• **Required action**
Do these three statements agree with the text on early Roman records? For each, answer yes or no and quote the text's deciding words.
1. The _Libri Lintei_ were written on rolls of linen cloth.
2. When Livy speaks of these records as existing later, he means the originals.
3. The list of the great magistracies from 509 B.C. till the death of Augustus was discovered in the eighteenth century.

Start of Text

From the earliest period the Romans had a clear sense of the value of
contemporary records. The _Annales Maximi_ or _Commentarii Pontificum_
contained the names of magistrates for each year, and a daily record [1]
of all memorable events from the regal times until the Pontificate of P.
Mucius Scaevola (133 B.C.). The occurrences noted were, however, mostly of
a trivial character, as Cato tells us in a fragment of his _Origines_, and
as we can gather from the extracts found in Livy. The _Libri Lintei_,
mentioned several times by Livy, [2] were written on rolls of linen cloth,
and, besides lists of magistrates, contained many national monuments, such
as the treaty between Rome and Carthage, and the truce made with Ardea and
Gabii. Similar notes were kept by the civil magistrates (_Commentarii
Consulares, Libri Praetorum, Tabulae Censoriae_) and stored up in the
various temples. The greater number of these records perished in the
capture of Rome by the Gauls, and when Livy speaks of them as existing
later, he refers not to the originals, but to copies made after that
event. Such yearly registers were continued to a late period. One of the
most important was discovered in the sixteenth century, embracing a list
of the great magistracies from 509 B.C. till the death of Augustus, and
executed in the reign of Tiberius. Another source of history was the
family register kept by each of the great houses, and treasured with
peculiar care. It was probably more than a mere catalogue of actions
performed or honours gained, since many of the more distinguished families
preserved their records as witnesses of glories that in reality had never
existed, but were the invention of flattering chroniclers or clients.

End of Text
Start of Provided information

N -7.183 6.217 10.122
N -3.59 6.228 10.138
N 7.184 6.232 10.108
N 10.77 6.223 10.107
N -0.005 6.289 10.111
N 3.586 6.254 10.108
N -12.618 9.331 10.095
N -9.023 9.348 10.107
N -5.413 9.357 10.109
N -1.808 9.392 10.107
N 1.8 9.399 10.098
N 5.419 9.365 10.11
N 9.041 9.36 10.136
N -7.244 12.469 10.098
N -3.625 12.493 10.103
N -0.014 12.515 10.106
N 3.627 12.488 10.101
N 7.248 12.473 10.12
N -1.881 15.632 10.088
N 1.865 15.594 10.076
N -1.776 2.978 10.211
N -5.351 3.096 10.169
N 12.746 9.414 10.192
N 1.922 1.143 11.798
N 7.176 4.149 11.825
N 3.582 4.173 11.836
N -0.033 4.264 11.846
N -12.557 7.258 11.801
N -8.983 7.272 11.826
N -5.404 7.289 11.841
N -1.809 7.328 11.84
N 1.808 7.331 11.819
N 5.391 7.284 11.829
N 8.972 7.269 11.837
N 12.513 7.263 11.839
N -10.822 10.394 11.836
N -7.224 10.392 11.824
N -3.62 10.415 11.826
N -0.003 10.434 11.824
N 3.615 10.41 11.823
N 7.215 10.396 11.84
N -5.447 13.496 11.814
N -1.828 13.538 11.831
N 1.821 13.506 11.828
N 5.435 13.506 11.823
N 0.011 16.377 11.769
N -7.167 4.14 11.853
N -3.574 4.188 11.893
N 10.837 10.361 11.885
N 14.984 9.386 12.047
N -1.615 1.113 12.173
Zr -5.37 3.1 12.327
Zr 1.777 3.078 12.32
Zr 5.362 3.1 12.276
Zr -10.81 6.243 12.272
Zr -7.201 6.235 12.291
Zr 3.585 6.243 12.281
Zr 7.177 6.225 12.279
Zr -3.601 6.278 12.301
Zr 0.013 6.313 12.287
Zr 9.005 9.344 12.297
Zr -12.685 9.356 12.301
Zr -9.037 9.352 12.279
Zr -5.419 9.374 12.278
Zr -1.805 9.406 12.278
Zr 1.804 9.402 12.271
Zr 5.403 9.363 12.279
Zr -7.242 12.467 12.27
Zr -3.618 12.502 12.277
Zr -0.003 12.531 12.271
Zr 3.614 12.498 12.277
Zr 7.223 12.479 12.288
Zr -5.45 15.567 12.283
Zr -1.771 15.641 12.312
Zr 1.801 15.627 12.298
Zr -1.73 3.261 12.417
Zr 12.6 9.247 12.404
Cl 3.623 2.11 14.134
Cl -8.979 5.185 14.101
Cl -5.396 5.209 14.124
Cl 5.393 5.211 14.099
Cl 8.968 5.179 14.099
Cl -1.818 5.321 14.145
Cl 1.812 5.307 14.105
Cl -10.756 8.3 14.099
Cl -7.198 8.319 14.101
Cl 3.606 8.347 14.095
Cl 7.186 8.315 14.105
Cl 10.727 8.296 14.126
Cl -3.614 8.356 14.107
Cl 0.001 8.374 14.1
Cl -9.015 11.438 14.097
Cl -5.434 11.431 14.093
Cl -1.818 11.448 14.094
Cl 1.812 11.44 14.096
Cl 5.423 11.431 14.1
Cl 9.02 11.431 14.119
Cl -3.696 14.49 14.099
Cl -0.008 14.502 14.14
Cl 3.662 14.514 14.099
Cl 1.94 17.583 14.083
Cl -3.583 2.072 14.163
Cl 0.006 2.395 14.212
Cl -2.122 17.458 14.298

End of Provided information

• **Solution to the exercise**
1. Yes: "were written on rolls of linen cloth"
2. No: "he refers not to the originals, but to copies made after that event"
3. No: "was discovered in the sixteenth century"